As has been true of most of the milestones in my life, my itinerant 28-year career as a professor of journalism began almost by accident. Indiana University’s highly touted program brought me in after I lost the excellent job in publication management that had occasioned my living in Indiana in the first place. Up to that moment, I had never seriously considered teaching college, in part because my lone academic laurel was a lowly BA in English. But I already knew from working with the dean on our internship program that part of IU’s massive endowment fund was set aside for the now-and-then practitioner with a solid track record in genre; I never stopped talking to my dean about my track record. That was how I became an endowed professor.
I. School of Non-Thought
My love of journalism stretched back to when I was seven or eight. My news-junkie father would pull me on to his lap after dinner and read to me from the three New York dailies he took, supplying definitions and context as necessary. We kept encyclopaedias handy to fill in any remaining blanks.
These nightly press reviews went on for a few years, although at some point I moved beside my father on the couch. Beyond the father-son bonding, there was something important about these sessions, which I inferred from the sobriety of my father’s demeanour. The people writing in these newspapers, he told me, were “the eyes and ears for the rest of us” (his own brother was a respected New York columnist). They shaped our perceptions of what our world is and what it means; they helped determine whom we voted for and why. What a privilege to be that close to the beating heart of American life.
And what a responsibility, to get it right…
Some seven decades later, and three decades after being endowed at IU, evidence suggests that journalism is getting it very wrong. The American public certainly thinks so. And although volumes have been written about the unfortunate goings-on in the trade, relatively little scrutiny is paid to the academic forces that help shape those now disappointing the nation’s viewers, listeners, and readers.
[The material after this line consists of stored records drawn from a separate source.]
Computed values

Q: What does HSE06 give for LiNbRhIn (space group #216)?
A: The calculated bandgap energy is 1.10 eV.

Q: What does r²SCAN+rVV10 give for K₃YAc₂Se₆ (space group #12)?
A: The calculated bandgap energy is 2.60 eV.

Calculated properties

Q: What does AM05 give for Fe2Pd3Ni3 (Pm)?
A: The density of states within about 0.2 eV of the Fermi energy is 1.048 states/eV per atom, the spin polarisation in the vicinity of the Fermi level is -64.66 % and the largest atomic spin magnetic moment is 2.794 μB.

Q: What does TM give for cubic TiCu3 (Fm-3m)?
A: The density of states within about 0.2 eV of the Fermi energy is 0.720 states/eV per atom and the average Fermi velocity is 3.334 10⁵ m/s.

Q: What does DFT-PBEsol give for tetragonal Sc3Ru2Ga (P4/mmm) ((001)-plane biaxial strain: +2%)?
A: The density of states within about 0.2 eV of the Fermi energy is 0.496 states/eV per atom, the elastic strain energy is 8.538 meV per atom and the average in-plane stress (tensile positive) is 3.793 GPa.

Q: What does DFT-r2SCAN give for Ti3TaTl2C2 (P3m1) (at 1.5 GPa)?
A: The density of states within about 0.2 eV of the Fermi energy is 0.359 states/eV per atom.

Task: estimate the DFT-PBEsol result for VNbWRu3 (P4mm) (+1.6% biaxial strain in the (001) plane, other dimensions held).
Answer: density of states within about 0.2 eV of the Fermi energy 0.972 states/eV per atom, elastic strain energy 12.31 meV per atom and average in-plane stress (tensile positive) 8.582 GPa

Q: What does DFT (LDA) give for monoclinic Pt3Ni4 (C2/m)?
A: The density of states within about 0.2 eV of the Fermi energy is 1.703 states/eV per atom, the spin polarisation in the vicinity of the Fermi level is -47.66 % and the largest atomic spin magnetic moment is 0.628 μB.

Q: What does LDA+U give for cubic SrCaFeGeO6 (F-43m) (with the lattice vectors of SrCaFeSnO6)?
A: The density of states within about 0.2 eV of the Fermi energy is 0.542 states/eV per atom, the spin polarisation in the vicinity of the Fermi level is 15.87 % and the largest atomic spin magnetic moment is 4.033 μB.

Task: estimate the HSE06+D3(BJ) result for 2H-TaSe2 (P6_3/mmc) (uniaxial strain ∥ [1-100]: +2.4%).
Answer: density of states within about 0.2 eV of the Fermi energy 0.637 states/eV per atom, elastic strain energy 5.774 meV per atom and σ_uniaxial (tensile > 0) 3.844 GPa

Q: What does DFT-r2SCAN give for tetragonal MgCo2Sn (P4/mmm)?
A: The density of states within about 0.2 eV of the Fermi energy is 0.508 states/eV per atom, the average Fermi velocity is 2.285 10⁵ m/s, the Hill-averaged shear modulus G_H is 79.58 GPa, the Hill-averaged Young's modulus is 201.8 GPa, the elastic modulus C11 is 259.4 GPa and the elastic modulus C12 is 58.57 GPa.

Experimentally, URhSn (P-62m) has an ordered moment of 2.1 μB (for U, by neutron scattering).
Task: estimate the DFT-r2SCAN result for URhSn (P-62m).
Answer: density of states within about 0.2 eV of the Fermi energy 0.878 states/eV per atom, spin polarisation in the vicinity of the Fermi level 67.29 % and largest atomic spin magnetic moment 2.233 μB

Task: estimate the DFT-r2SCAN result for NdPd2Pb2 (I4/mmm) (remark: not the ground state; doubtful).
Answer: density of states within about 0.2 eV of the Fermi energy 1.048 states/eV per atom and spin polarisation in the vicinity of the Fermi level 43.45 %

Q: What does r2SCAN+rVV10 give for HfZrTaO6 (I4mm)?
A: The density of states within about 0.2 eV of the Fermi energy is 0.539 states/eV per atom.

Task: estimate the SOGGA result for V4InAlC2 (P-6m2) (at 6 GPa).
Answer: density of states within about 0.2 eV of the Fermi energy 0.567 states/eV per atom

Task: estimate the DFT-HSE06 result for hexagonal Ti6CuTe2 (P-62m).
Answer: density of states within about 0.2 eV of the Fermi energy 0.365 states/eV per atom

Q: What does DFT-PBEsol give for Cu7Ag (P-6m2)?
A: The density of states within about 0.2 eV of the Fermi energy is 0.346 states/eV per atom.

Task: estimate the DFT (LDA) result for trigonal AlSe2 (P-3m1).
Answer: density of states within about 0.2 eV of the Fermi energy 0.660 states/eV per atom and average Fermi velocity 5.313 10⁵ m/s

Task: estimate the TM result for orthorhombic In3B2NAs4 (Imm2).
Answer: density of states within about 0.2 eV of the Fermi energy 0.172 states/eV per atom

Q: What does DFT (LDA) give for monoclinic Hf4N3 (C2/m)?
A: The density of states within about 0.2 eV of the Fermi energy is 0.355 states/eV per atom.

Task: estimate the MS1 result for Ce2GeCl2 (P-3m1) (at 6 GPa).
Answer: density of states within about 0.2 eV of the Fermi energy 0.826 states/eV per atom, spin polarisation in the vicinity of the Fermi level 93.68 % and largest atomic spin magnetic moment 0.875 μB

As measured, Ni0.5Pt0.5 (alloy, Fm-3m) has an ordered moment of 0.28 μB (for Ni, magnetic diffuse neutron scattering).
Task: estimate the DFT (LDA) result for CuAu-type NiPt.
Answer: density of states within about 0.2 eV of the Fermi energy 1.857 states/eV per atom, average Fermi velocity 2.906 10⁵ m/s, largest atomic spin magnetic moment 0.001 μB and spin polarisation in the vicinity of the Fermi level -25.36 %

Task: estimate the DFT-HSE06 result for In3S (Imm2) (remark: doubtful: it relaxed to a cell whose proportions differ from the given one's by over 8%).
Answer: density of states within about 0.2 eV of the Fermi energy 0.243 states/eV per atom and average Fermi velocity 7.924 10⁵ m/s

Task: estimate the DFT-r2SCAN result for orthorhombic Ti2Ga (Cmcm) (under +3% shear between [001] and [100]) (remark: doubtful: the average over energy may be far from the value at the Fermi level itself, and can even change the other way).
Answer: density of states within about 0.2 eV of the Fermi energy 0.872 states/eV per atom

Task: estimate the DFT-HSE06 result for tetragonal Zr2Pd2Sn (P4/mbm).
Answer: density of states within about 0.2 eV of the Fermi energy 0.379 states/eV per atom

Task: estimate the DFT-PBEsol result for monoclinic Ni2Ru (P2/m).
Answer: density of states within about 0.2 eV of the Fermi energy 1.581 states/eV per atom, spin polarisation in the vicinity of the Fermi level -7.91 % and largest atomic spin magnetic moment 0.191 μB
First-principles data

According to r²SCAN+rVV10, BNi$_{6}$Zn$_{2}$ (Fm-3m) has an enthalpy of formation of -0.20 eV/atom.

At the r2SCAN level, GaPt$_{3}$Y$_{4}$ (Pmm2) shows an enthalpy of formation of -1.19 eV/atom.

At the r2SCAN level, GaOF (P41212) shows an enthalpy of formation of -2.44 eV/atom.

According to r2SCAN, Ca$_{6}$HfO$_{8}$ (Fm-3m) has an enthalpy of formation of -3.37 eV/atom.

At the r²SCAN+rVV10 level, BaCu2S2 (I4/mmm) shows an enthalpy of formation of -1.14 eV/atom.

At the r2SCAN level, Co$_{5}$Sc$_{6}$ (I4/mmm) shows an enthalpy of formation of -0.28 eV/atom.

At the r2SCAN level, Au$_{2}$O$_{3}$ (Fdd2) shows an enthalpy of formation of -0.14 eV/atom. In the lab, it shows a formation enthalpy of -13 kJ/mol.

At the r2SCAN level, Mg$_{3}$Ni$_{2}$Si$_{2}$ (Immm) shows an enthalpy of formation of -0.16 eV/atom.

According to r²SCAN+rVV10, AlS$_{3}$Y (Ama2) has an enthalpy of formation of -1.79 eV/atom.

At the r2SCAN level, Au$_{2}$Pd$_{8}$Tl (C2/m) shows an enthalpy of formation of -0.14 eV/atom.

At the r²SCAN+rVV10 level, C$_{2}$Pr$_{2}$S (C2/c) shows an enthalpy of formation of -1.14 eV/atom.

According to r2SCAN, Heusler AlCrFe$_{2}$ has an enthalpy of formation of 0.00 eV/atom.

At the r²SCAN+U+rVV10 level, CaMoO3 (Pnma) shows an enthalpy of formation of -2.65 eV/atom. When it is measured, the formation enthalpy is -299.4 kcal/mol, or -2.597 eV/atom (298 K).

At the HSE06 level, α-NaVO3 (C2/c) shows an enthalpy of formation of -2.38 eV/atom. As measured, it has a formation enthalpy of -1147.7 kJ/mol, or -2.379 eV/atom (298 K).

At the r²SCAN+U level, CeO$_{8}$PbV$_{2}$ (I-4m2) shows an enthalpy of formation of -2.58 eV/atom.

According to r2SCAN, Ti2SiN (P63/mmc) has an enthalpy of formation of -1.31 eV/atom.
Calculations on Ge on W's site in 2H-WS2 in P63/mmc with r2SCAN+rVV10 yield a Bader charge on Ge for defect charge state q = -1 of 1.26 e and a Bader charge on Ge for defect charge state q = -2 of 1.28 e. Calculations on the reaction Ge (adatom) + In (top layer) → Ge (top layer) + In (adatom) (incorporation of an adatom) on clean InN(10-10) surface (surface cell area 1.61 nm²) with r2SCAN+rVV10 (remark: includes a rearrangement of the surface) yield a Bader charge of the Ge atom (as an adatom) of 0.74 e and a Bader charge of the Ge atom (in the top layer) of 1.21 e. With r²SCAN, we obtain for substitutional germanium on the cadmium site (GeCd) in zinc-blende CdS (remark: this charge state isn't settled) a Bader charge on Ge for defect charge state q = +2 of 1.45 e and a Bader charge on Ge for defect charge state q = 0 of 0.91 e. Calculations on substitutional germanium on the arsenic site (GeAs) in AlAs with r²SCAN yield a Bader charge on Ge for defect charge state q = +1 of -1.73 e and a Bader charge on Ge for defect charge state q = -1 of -2.40 e. With r²SCAN, we obtain for substitutional germanium on the carbon site (GeC) in Si2CN4 in Aea2 (remark: this charge state isn't settled) a Bader charge on Ge for defect charge state q = -4 of 1.65 e. With r2SCAN+rVV10, we obtain for a neutral Ge atom on Si's site in (000-1)-oriented 4H-SiC with its surface capped by H atoms (0.98 nm² surface cell) (remark: charges from the smooth valence density) a Bader charge of the Ge atom (in the second atomic layer) of 1.51 e, a Bader charge of the Ge atom (in the fourth atomic layer) of 1.52 e and a Bader charge of the Ge atom (in the sixth atomic layer) of 1.49 e. Calculations on substitutional germanium on the zirconium site (GeZr) in polar orthorhombic ZrO2 with r²SCAN yield a Bader charge on Ge for defect charge state q = +2 of 2.54 e, a Bader charge on Ge for defect charge state q = 0 of 2.49 e and a Bader charge on Ge for defect charge state q = -2 of 1.42 e. Calculations on substitutional germanium on the gallium site (GeGa) in GaP with r²SCAN yield a Bader charge on Ge for defect charge state q = +1 of 0.78 e.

It would be nice to be able to reassure a sceptical public that scholastic journalism will yield graduates who grasp the importance of honestly calling balls and strikes. I cannot do that here, alas. Having spent the past three decades straddling the fence between journalism’s academic and professional sides, I’ve enjoyed a bird’s-eye view of the cross-pollination, and gained a unique understanding of why anyone hoping that academic journalism will restore integrity to the craft is in for a long wait.